Task to carry out: Exactly the lines starting at the line containing "23. orthorhombic Cs4Br2IClF4" and ending at the line containing "24. hexagonal TiGe" are to be written out from the listing below, both included.

Supplied information:
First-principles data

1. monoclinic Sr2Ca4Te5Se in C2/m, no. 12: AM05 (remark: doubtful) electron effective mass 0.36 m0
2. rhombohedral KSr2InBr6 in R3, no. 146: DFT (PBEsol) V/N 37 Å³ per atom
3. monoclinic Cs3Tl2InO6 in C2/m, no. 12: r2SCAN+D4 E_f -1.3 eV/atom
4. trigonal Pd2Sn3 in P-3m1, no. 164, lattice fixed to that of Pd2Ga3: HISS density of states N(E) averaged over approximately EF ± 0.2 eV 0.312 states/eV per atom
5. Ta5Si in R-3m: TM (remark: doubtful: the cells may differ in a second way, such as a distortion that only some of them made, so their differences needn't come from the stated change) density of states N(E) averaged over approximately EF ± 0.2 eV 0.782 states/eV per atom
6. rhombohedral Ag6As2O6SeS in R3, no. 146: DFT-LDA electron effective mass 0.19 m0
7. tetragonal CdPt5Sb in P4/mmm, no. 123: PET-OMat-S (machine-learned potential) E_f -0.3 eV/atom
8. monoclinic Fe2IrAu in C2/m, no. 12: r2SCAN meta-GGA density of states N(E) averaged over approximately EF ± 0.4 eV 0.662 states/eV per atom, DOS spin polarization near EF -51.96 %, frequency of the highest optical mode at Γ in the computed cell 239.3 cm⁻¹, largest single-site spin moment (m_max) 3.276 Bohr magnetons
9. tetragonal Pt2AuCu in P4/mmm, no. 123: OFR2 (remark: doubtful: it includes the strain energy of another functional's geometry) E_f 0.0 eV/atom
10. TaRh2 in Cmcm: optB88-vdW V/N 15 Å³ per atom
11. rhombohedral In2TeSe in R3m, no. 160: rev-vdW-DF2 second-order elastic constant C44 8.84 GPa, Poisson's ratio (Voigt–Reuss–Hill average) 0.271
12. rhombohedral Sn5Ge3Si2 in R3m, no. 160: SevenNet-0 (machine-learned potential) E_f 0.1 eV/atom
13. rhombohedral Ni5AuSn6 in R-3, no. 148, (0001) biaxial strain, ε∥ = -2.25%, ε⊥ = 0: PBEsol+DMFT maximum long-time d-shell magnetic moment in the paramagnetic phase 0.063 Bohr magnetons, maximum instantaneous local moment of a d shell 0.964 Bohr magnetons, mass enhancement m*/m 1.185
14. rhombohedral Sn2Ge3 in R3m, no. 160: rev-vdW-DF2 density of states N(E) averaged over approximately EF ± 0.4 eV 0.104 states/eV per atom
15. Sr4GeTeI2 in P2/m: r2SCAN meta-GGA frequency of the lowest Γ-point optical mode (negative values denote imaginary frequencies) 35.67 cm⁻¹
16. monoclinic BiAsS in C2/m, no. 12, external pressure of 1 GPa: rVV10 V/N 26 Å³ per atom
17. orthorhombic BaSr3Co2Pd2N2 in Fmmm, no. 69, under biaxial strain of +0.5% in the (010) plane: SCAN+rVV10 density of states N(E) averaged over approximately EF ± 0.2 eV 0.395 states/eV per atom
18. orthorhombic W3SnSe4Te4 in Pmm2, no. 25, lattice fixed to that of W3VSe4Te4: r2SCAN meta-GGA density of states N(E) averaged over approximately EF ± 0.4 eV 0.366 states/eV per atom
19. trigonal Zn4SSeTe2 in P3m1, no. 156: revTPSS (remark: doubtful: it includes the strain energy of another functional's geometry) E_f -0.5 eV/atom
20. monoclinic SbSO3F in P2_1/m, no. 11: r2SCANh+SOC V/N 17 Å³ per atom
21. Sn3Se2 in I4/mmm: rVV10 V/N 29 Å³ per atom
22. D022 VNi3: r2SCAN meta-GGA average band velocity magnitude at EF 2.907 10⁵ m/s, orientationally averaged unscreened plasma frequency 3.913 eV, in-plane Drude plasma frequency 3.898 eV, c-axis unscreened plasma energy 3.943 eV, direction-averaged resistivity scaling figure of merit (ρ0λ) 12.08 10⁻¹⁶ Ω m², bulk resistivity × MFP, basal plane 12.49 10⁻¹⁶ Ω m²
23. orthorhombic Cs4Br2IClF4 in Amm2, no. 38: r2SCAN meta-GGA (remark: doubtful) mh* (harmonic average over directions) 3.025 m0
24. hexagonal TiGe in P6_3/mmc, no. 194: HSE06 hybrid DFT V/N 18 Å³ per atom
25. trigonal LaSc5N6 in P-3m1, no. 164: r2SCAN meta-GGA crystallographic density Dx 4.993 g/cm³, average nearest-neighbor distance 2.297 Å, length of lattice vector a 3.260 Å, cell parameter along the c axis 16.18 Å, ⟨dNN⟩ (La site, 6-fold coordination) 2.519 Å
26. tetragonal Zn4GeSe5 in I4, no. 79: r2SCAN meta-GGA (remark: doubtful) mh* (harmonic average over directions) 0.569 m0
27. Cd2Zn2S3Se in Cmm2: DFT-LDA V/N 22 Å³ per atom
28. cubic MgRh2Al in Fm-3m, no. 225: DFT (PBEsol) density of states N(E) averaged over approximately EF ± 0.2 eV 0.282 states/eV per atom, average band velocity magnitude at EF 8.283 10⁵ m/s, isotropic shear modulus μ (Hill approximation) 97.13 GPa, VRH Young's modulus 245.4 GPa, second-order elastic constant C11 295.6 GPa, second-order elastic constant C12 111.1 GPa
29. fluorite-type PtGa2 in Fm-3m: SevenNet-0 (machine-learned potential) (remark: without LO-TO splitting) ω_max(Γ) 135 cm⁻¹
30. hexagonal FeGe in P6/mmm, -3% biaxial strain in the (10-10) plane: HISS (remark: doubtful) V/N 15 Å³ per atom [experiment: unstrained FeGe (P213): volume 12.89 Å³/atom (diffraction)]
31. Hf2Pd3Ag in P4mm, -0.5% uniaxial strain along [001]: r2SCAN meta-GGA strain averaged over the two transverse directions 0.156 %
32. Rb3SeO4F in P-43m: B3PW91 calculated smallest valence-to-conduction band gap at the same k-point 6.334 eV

Exercise output:
23. orthorhombic Cs4Br2IClF4 in Amm2, no. 38: r2SCAN meta-GGA (remark: doubtful) mh* (harmonic average over directions) 3.025 m0
24. hexagonal TiGe in P6_3/mmc, no. 194: HSE06 hybrid DFT V/N 18 Å³ per atom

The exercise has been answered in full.